Freedom Is The Prize

Seneca thought deeply and wrote on Stoic philosophy. His letters to a friend are a great read. He was also caught in a “golden cage.” He was sucked into the inner circle as an advisor to the Roman Emperor Nero. As he accumulated wealth and power and prestige, he found he could not leave. Even had he wished.

I’ve seen a letter he wrote compared to a letter the Apostle Paul wrote. They are so alike you could think one was copied from the other (probably not). They were so alike that later generations of Christians in the first four hundred years of the church actually thought Seneca was one of them.

Seneca was also a favorite of many of the founders of the US.

He wrote, “Freedom is the prize we are working for, not being a slave to anything—not to compulsion, not to chance events.” Then he said, “show me a man who isn’t a slave.” 

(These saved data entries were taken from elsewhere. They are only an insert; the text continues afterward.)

{"compound": "lithium hexafluoroarsenate", "space_group": "R-3", "system": "(0001) in-plane biaxial strain of -1.6%", "method": "PET-MAD-S 1.6 (machine-learned potential)", "volume [Å³ per atom]": 11.2}
{"compound": "Mn2PCl", "space_group": "P3m1", "system": "spins ferromagnetic", "method": "DFT-PBEsol", "volume [Å³ per atom]": 16.1}
{"compound": "Pb2Cd4Se3Te3", "space_group": "P3m1", "method": "DFT-PBEsol", "volume [Å³ per atom]": 34.4}
{"compound": "WTiNb2O8", "space_group": "Pm", "system": "-0.5% axial strain in the [001] direction", "method": "DFT-PBEsol", "volume [Å³ per atom]": 11.2}
{"compound": "Ti3PtSi4", "space_group": "Pm", "method": "DFT-PBEsol", "volume [Å³ per atom]": 14.5}
{"compound": "ordered MgS0.5Te0.5", "space_group": "P3m1", "method": "PET-MAD-S 1.6+D3(BJ) (machine-learned potential)", "volume [Å³ per atom]": 27.2}
{"compound": "ordered Hf0.5Zr0.5N", "space_group": "Pmma", "method": "DFT-PBEsol", "volume [Å³ per atom]": 11.6}
{"compound": "SnPtS4", "space_group": "P2/m", "system": "(001) in-plane biaxial strain of +1%", "method": "PBE+D3(BJ)", "volume [Å³ per atom]": 20.4}
{"compound": "In2AlP2As", "space_group": "P-3m1", "method": "DFT (LDA)", "volume [Å³ per atom]": 19.2}
{"compound": "PbSb2O6-type SrSb2O6", "space_group": "P-31m", "system": "+3% biaxial strain in the (0001) plane", "method": "CHGNet 0.3.0 (machine-learned potential)", "volume [Å³ per atom]": 15.3, "experimental value": "unstrained SrSb2O6 (P-31m): volume = 14.35 Å³/atom (294 K, diffraction)"}
{"compound": "ordered Zr0.5Ti0.5Si", "space_group": "P21/m", "system": "(010) in-plane biaxial strain of -0.5%", "method": "MACE-MPA-0 (machine-learned potential)", "volume [Å³ per atom]": 16.2}
{"compound": "ordered Mg0.5Hg0.5Se", "space_group": "P3m1", "system": "-2.25% axial strain in the [1-100] direction", "method": "vdW-DF-cx", "volume [Å³ per atom]": 28.5}
{"compound": "ScTi3N4", "space_group": "Pm-3m", "method": "GFN1-xTB (tight binding)", "volume [Å³ per atom]": 9.3}
{"compound": "ordered Hf0.5Zr0.5Se2", "space_group": "R-3m", "system": "6 GPa", "method": "DFT-r2SCAN", "volume [Å³ per atom]": 20.7}
{"compound": "RbYOTe", "space_group": "Pmm2", "method": "DFT-PBE", "volume [Å³ per atom]": 34.5}
{"compound": "HfRh3", "space_group": "Pm-3m", "system": "10 GPa", "method": "rSCAN", "volume [Å³ per atom]": 14.4, "experimental value": "HfRh3 (Pm-3m) at ambient pressure: volume = 14.96 Å³/atom (diffraction)"}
DFT results

| crystal | space group | system | theory | mean atomic volume [Å3/atom] |
|---|---|---|---|---|
| monoclinic AsNb3P2 | Cm, #8 | Cm ordering, 50% unlike pairs | PBEsol | 16 |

Simulation summary

wurtzite GaN, Ti$_{i}$, charge +2, spin 1, about C3v symmetry, nucleus: Ga with 4 N at 1.94 to 1.97 Å, 4.08 Å from the atom with the most spin, mean of 3 alike / r2SCAN on HSE06 geometries (remark: the isotropic part lacks core polarization; in a test radical the isotropic part was over 25% off the all-electron value) / isotropic ⁶⁹Ga hyperfine coupling a -5.22 MHz / axial ⁶⁹Ga hyperfine coupling b (A∥ = a + 2b) -0.41 MHz
beta-Ga$_2$O$_3$, Cr$_{Ga}$, charge +2, spin 1/2, on the Ga site with 4 O at a mean 1.84 Å, about Cs symmetry, nucleus: Ga with 4 O at 1.82 to 1.92 Å, 3.06 Å from the atom with the most spin, mean of 2 alike / r2SCAN on HSE06 geometries (remark: the isotropic part lacks core polarization; in a test radical the isotropic part was over 25% off the all-electron value) / isotropic ⁶⁹Ga hyperfine coupling a 53.9 MHz / axial ⁶⁹Ga hyperfine coupling b (A∥ = a + 2b) 3.69 MHz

Americans, especially, like to proclaim individual freedom. Many think that means they can do whatever they want whenever they want to whomever they want. Thinkers like Seneca (and Paul, and others) call a time out on that thought.

Maybe we’re a slave to compulsion or to chance events. Maybe those mean whatever false and misleading, but tempting, thing we see on social media or on our chosen favorite TV “news” source. Maybe we dance to someone else’s music who can rile our emotions such that we lose our path.

Calling it a “prize we are working for” implies that we must always work for our freedom. What that usually means is freeing ourselves from our own shackles of living by the whims of our emotions or the leading of those who merely try to raise our emotional temperature.